How to complete this task:
Please check each statement against the post on mountain accident prediction below, answering yes or no and quoting the exact words that decide it.
1. The study uses data from 28 mountainous national parks.
2. The model is meant to predict the average 6-hourly number of mountain accidents.
3. The grid-based approach integrates spatial information such as elevation and slope.

Extract:
Prediction of high-risk mountain accident areas using a Hurdle model

 

This post is the summary of Chung, J., Lee, S., & Park, G. (2025). Prediction of high-risk mountain accident areas using a Hurdle model. Korean Journal of Applied Statistics, 38(4), 531-551.


Single 1km X 1km grid of Seorak
Figure (a): Single 1km X 1km grid of Seorak
Visualization of grid by accident type in Seorak
Figure (b): Visualization of grid by accident type in Seorak

Objective

This study aims to provide a grid-based Hurdle model to predict the average 6-hourly number of mountain accidents using data from 18 mountainous national parks in South Korea.

Contributions

  • Applies the grid-based approach, partitioning each national park into a small grid, thereby integrating spatial information such as elevation and slope.

Raw data:
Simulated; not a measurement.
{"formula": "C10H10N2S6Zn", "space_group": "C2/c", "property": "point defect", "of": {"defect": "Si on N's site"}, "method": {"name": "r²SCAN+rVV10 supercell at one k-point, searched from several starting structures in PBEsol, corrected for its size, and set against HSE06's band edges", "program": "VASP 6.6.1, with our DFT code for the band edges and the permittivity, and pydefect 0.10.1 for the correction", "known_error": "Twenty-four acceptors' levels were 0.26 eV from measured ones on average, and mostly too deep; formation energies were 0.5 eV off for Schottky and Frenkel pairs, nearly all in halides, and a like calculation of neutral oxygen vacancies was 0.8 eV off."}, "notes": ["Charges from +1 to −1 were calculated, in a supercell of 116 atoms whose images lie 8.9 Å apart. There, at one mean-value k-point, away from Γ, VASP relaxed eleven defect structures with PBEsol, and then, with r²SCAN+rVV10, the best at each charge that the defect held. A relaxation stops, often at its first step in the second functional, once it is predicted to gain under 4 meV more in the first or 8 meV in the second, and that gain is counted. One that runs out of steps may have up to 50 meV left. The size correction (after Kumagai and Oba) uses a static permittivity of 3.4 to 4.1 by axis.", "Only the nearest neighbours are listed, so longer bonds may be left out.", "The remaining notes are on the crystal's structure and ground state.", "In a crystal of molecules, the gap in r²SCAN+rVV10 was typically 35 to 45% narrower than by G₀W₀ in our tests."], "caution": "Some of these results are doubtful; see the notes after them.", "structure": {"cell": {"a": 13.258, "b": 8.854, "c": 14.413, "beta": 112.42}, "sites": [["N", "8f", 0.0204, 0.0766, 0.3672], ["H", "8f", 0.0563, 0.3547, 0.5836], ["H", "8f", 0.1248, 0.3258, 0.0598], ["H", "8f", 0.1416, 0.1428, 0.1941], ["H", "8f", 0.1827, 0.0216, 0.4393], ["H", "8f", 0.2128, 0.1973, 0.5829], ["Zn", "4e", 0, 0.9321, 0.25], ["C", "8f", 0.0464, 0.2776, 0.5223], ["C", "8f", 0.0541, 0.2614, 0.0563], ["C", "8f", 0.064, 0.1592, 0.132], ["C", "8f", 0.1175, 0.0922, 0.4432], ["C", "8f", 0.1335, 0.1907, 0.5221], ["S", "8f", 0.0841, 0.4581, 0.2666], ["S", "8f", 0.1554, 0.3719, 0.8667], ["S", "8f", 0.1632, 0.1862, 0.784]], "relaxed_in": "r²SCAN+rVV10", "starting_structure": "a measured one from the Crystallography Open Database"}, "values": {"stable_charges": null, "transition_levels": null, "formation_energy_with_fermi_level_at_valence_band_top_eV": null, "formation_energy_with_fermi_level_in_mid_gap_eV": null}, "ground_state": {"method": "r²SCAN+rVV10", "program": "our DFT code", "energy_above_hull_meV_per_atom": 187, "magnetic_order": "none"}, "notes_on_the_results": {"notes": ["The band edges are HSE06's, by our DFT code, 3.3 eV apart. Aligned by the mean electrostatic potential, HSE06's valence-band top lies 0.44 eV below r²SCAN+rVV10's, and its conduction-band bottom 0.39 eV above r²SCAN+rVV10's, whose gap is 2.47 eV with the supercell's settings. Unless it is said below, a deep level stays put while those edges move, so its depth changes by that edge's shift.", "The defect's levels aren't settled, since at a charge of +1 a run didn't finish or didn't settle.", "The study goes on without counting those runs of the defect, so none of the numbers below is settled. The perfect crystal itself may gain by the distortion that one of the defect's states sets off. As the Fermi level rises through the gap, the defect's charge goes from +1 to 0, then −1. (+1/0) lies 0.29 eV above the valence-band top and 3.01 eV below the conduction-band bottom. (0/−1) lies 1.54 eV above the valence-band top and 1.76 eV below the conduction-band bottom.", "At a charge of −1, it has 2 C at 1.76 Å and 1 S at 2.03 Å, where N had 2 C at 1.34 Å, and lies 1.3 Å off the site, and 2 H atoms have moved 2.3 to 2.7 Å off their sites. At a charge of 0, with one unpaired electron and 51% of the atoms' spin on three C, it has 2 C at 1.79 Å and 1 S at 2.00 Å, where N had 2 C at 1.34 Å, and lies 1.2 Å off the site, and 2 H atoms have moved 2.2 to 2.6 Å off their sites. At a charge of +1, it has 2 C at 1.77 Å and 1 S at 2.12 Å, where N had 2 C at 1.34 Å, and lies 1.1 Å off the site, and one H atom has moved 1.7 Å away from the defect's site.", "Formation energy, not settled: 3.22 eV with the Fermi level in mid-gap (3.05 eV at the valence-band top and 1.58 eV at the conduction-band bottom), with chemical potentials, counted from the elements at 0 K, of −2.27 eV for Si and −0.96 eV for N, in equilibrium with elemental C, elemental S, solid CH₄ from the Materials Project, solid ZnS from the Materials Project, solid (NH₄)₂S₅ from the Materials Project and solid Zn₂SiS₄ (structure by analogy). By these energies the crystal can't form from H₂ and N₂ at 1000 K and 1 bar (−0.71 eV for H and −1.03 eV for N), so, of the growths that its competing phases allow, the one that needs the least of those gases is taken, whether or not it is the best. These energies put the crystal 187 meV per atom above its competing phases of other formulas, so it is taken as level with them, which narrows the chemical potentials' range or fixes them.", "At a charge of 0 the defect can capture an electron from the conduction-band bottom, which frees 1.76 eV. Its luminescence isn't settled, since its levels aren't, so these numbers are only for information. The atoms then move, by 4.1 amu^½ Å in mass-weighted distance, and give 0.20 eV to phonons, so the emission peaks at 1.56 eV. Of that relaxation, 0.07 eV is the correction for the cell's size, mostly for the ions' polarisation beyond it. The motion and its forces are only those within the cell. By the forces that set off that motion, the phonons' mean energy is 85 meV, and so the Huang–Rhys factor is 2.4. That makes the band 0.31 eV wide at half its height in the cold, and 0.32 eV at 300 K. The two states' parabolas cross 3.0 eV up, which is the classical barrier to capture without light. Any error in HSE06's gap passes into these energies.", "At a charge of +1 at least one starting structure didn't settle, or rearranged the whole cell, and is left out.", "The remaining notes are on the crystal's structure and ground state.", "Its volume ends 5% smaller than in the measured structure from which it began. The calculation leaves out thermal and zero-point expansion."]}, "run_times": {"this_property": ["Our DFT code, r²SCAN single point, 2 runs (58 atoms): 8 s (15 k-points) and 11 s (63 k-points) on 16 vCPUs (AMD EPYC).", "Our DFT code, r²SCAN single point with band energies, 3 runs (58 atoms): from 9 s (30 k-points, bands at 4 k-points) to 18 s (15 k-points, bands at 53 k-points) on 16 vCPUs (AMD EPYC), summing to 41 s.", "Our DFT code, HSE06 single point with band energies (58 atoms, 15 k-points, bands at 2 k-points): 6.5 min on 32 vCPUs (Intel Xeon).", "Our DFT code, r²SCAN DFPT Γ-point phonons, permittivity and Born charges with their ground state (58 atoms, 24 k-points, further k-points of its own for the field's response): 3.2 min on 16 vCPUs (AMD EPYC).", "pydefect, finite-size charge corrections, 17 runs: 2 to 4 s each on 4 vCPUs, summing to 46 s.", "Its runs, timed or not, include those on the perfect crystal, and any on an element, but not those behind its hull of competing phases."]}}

---

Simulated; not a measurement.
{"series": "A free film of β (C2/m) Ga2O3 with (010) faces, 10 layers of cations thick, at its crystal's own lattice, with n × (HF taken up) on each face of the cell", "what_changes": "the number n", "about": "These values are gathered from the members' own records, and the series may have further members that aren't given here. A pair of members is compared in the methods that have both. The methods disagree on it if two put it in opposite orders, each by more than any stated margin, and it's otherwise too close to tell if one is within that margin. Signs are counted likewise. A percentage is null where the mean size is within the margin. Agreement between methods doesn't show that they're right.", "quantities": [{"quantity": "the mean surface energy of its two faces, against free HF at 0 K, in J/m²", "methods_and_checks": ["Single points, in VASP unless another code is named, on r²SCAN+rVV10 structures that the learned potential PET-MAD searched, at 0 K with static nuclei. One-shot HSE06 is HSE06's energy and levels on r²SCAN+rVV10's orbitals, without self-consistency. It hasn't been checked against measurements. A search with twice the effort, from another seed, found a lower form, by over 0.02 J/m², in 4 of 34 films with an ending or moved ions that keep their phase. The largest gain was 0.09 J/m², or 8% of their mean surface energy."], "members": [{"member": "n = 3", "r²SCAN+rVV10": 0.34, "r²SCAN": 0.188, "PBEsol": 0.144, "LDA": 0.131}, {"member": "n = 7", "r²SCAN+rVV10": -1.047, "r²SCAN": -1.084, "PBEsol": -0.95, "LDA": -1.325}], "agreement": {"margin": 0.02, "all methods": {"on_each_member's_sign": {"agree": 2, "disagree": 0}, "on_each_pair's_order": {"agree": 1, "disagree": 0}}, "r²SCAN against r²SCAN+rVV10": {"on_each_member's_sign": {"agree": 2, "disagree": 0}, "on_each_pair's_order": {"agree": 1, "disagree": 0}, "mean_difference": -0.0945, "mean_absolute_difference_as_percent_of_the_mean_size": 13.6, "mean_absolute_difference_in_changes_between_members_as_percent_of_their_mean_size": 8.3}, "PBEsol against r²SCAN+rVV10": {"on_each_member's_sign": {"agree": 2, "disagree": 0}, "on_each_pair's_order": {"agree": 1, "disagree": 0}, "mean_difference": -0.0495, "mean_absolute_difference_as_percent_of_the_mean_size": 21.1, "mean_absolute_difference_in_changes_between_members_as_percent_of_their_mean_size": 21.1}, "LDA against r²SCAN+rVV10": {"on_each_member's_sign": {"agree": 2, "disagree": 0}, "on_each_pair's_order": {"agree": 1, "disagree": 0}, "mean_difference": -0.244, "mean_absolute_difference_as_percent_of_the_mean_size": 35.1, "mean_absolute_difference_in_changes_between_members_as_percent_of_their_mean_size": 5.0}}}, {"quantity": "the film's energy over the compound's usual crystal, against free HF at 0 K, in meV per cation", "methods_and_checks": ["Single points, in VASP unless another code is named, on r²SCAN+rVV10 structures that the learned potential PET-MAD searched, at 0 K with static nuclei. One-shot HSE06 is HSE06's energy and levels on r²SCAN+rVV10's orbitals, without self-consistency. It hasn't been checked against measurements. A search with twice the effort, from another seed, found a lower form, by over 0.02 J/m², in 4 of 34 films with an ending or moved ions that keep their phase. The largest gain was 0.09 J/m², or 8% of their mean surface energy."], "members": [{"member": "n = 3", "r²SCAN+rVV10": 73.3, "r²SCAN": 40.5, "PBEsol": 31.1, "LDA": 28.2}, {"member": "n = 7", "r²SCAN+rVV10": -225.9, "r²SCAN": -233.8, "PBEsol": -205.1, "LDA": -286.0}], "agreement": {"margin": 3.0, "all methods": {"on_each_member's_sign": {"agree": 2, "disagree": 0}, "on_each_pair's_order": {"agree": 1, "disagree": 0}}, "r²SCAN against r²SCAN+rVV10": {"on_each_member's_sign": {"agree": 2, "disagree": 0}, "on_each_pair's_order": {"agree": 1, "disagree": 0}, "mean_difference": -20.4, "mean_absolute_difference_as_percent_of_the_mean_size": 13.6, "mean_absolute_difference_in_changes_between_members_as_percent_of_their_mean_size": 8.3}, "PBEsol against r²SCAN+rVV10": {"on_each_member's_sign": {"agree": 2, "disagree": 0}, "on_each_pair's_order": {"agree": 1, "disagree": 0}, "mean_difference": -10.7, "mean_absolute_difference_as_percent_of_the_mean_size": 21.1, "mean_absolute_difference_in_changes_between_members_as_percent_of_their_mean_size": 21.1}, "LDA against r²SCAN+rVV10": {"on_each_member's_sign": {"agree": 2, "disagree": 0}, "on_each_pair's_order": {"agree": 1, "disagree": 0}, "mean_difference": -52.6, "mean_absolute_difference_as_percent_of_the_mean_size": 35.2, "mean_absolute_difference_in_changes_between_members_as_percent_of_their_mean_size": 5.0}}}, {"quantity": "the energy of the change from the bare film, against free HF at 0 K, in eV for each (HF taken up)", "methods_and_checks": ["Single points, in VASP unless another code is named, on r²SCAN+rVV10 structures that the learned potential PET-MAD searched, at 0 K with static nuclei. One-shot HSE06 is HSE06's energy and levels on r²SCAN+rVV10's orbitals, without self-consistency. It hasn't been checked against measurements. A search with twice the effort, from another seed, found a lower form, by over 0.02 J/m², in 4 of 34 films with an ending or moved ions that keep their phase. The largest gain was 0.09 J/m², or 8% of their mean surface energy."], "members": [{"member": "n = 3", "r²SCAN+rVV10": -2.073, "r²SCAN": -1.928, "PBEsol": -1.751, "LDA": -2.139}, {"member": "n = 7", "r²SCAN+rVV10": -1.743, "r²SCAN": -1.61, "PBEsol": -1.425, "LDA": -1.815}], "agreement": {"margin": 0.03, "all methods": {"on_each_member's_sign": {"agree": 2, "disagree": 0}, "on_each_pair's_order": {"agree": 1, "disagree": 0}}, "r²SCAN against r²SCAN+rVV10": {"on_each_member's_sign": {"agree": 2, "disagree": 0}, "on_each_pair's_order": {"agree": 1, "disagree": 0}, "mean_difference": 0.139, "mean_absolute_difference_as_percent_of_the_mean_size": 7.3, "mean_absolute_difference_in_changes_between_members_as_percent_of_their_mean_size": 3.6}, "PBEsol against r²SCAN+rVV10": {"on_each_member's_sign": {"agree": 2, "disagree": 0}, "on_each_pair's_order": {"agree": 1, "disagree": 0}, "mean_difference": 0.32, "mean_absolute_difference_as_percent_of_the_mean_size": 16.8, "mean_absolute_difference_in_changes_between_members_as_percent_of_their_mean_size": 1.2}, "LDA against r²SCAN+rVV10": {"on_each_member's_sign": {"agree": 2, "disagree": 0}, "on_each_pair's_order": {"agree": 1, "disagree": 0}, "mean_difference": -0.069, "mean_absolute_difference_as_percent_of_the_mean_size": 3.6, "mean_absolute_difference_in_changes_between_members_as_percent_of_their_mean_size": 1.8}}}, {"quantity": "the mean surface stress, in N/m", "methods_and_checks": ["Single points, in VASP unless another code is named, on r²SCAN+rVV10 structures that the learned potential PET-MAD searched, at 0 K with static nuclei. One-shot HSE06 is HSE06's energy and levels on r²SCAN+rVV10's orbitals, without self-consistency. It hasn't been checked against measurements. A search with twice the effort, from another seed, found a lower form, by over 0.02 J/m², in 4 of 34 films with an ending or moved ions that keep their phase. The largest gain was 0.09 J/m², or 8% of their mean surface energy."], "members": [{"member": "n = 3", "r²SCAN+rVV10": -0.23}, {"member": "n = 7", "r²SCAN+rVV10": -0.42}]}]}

--

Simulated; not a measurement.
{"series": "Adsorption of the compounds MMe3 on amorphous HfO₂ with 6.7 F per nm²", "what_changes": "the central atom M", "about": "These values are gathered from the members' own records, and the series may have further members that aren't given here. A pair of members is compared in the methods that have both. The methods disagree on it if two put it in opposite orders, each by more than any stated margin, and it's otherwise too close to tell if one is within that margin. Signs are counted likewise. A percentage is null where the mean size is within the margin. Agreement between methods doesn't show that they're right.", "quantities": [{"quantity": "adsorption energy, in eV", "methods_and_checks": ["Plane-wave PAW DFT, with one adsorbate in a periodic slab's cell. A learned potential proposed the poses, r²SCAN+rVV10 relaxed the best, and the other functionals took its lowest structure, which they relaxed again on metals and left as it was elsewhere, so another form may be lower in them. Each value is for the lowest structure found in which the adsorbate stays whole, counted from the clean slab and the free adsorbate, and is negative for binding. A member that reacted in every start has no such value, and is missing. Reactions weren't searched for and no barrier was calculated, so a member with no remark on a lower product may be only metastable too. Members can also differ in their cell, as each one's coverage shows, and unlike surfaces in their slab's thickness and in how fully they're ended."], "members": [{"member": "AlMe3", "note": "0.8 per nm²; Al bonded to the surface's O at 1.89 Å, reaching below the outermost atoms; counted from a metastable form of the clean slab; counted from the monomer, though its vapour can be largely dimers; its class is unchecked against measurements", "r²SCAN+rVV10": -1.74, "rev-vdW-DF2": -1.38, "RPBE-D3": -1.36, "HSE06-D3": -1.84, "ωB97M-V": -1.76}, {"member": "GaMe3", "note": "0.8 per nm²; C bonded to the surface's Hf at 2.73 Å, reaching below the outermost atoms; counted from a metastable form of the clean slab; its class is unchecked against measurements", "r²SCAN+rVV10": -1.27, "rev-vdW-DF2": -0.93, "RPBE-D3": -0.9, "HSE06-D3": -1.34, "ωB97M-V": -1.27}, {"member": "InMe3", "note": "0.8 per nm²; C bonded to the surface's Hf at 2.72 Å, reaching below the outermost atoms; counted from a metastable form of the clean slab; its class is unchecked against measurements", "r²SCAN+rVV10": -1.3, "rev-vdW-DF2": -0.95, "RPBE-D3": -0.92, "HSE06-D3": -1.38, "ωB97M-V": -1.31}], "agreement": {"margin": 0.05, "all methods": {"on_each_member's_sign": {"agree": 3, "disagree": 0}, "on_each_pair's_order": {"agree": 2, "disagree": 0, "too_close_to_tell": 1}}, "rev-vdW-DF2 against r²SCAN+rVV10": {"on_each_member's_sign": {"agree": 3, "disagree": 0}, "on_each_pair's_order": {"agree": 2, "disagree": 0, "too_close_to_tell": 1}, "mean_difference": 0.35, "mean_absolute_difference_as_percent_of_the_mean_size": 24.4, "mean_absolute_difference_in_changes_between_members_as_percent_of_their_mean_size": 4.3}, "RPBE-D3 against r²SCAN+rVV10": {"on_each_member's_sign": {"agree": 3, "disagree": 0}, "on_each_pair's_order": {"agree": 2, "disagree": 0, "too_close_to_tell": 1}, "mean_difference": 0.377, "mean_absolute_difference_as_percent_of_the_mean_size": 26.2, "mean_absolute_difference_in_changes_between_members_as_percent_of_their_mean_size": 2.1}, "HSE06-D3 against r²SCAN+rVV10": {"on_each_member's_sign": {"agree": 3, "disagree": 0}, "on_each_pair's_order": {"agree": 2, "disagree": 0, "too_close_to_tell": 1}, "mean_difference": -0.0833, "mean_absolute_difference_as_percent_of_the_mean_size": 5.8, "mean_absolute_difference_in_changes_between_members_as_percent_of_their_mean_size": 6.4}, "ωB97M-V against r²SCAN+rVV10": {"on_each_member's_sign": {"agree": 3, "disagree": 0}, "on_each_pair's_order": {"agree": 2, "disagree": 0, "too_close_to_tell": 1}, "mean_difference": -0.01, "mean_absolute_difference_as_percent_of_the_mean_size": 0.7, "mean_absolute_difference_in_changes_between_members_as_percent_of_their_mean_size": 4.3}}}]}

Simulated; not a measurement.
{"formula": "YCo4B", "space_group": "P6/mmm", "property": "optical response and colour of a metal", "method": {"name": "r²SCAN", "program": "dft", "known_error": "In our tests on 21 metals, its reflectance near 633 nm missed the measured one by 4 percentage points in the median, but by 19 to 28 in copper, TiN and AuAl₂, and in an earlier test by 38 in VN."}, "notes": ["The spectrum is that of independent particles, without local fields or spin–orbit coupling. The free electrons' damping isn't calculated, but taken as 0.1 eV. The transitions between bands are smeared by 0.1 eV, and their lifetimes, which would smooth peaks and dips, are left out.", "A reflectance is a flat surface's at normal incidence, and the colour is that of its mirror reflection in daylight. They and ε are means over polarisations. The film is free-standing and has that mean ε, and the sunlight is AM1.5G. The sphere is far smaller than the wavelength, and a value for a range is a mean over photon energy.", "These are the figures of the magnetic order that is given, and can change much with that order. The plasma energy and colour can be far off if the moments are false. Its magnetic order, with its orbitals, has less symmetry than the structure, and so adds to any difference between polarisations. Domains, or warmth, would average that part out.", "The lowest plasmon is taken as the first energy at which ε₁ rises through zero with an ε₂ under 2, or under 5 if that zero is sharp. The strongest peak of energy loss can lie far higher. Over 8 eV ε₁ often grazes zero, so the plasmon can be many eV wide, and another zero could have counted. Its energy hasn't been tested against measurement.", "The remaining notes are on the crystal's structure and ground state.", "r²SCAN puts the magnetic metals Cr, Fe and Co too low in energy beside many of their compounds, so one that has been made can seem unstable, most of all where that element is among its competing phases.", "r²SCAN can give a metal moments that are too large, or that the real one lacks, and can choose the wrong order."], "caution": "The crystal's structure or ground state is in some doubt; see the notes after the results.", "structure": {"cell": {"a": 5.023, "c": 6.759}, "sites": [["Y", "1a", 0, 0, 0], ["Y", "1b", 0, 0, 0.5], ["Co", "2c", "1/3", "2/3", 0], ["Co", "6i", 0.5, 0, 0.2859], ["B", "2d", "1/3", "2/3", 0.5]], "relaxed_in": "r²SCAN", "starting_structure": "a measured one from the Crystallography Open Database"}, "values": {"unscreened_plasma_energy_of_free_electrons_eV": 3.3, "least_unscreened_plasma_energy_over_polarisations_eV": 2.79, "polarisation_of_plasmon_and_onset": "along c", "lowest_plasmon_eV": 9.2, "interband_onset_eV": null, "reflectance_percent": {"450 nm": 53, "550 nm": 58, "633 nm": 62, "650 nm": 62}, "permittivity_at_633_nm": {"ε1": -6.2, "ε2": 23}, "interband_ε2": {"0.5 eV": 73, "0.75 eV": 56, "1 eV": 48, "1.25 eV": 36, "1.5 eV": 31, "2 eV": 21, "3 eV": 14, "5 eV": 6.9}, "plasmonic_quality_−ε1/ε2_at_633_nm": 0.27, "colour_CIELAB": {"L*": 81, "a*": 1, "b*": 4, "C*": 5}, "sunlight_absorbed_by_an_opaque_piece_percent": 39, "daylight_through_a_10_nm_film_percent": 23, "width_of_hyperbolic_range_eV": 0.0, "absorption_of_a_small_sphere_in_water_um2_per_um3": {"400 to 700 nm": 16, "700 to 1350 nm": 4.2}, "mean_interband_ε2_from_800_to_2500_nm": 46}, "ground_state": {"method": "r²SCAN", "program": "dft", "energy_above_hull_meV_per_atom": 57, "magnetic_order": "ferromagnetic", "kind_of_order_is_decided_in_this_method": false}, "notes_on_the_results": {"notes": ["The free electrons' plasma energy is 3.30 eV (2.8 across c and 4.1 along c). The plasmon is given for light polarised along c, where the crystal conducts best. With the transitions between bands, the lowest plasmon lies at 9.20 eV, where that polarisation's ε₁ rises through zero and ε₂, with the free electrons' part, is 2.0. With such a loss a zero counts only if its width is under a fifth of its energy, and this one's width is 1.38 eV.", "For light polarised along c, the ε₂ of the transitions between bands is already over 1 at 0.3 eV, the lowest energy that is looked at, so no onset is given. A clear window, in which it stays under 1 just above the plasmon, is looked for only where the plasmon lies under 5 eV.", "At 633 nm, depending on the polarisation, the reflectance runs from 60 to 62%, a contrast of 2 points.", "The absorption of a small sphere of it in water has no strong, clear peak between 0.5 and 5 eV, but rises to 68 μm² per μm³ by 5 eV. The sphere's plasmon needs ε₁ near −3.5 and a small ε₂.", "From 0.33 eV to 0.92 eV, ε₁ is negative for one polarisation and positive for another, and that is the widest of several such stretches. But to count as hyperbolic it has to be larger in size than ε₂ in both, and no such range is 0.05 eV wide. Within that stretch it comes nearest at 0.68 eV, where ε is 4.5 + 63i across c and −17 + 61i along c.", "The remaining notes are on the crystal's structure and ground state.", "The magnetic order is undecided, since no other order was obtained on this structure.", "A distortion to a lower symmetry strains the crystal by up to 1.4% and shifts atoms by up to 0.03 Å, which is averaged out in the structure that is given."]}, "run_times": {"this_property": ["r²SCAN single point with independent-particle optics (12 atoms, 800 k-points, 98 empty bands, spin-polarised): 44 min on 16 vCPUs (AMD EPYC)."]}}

Result of the exercise:
1. No: "using data from 18 mountainous national parks in South Korea"
2. Yes: "to predict the average 6-hourly number of mountain accidents"
3. Yes: "thereby integrating spatial information such as elevation and slope"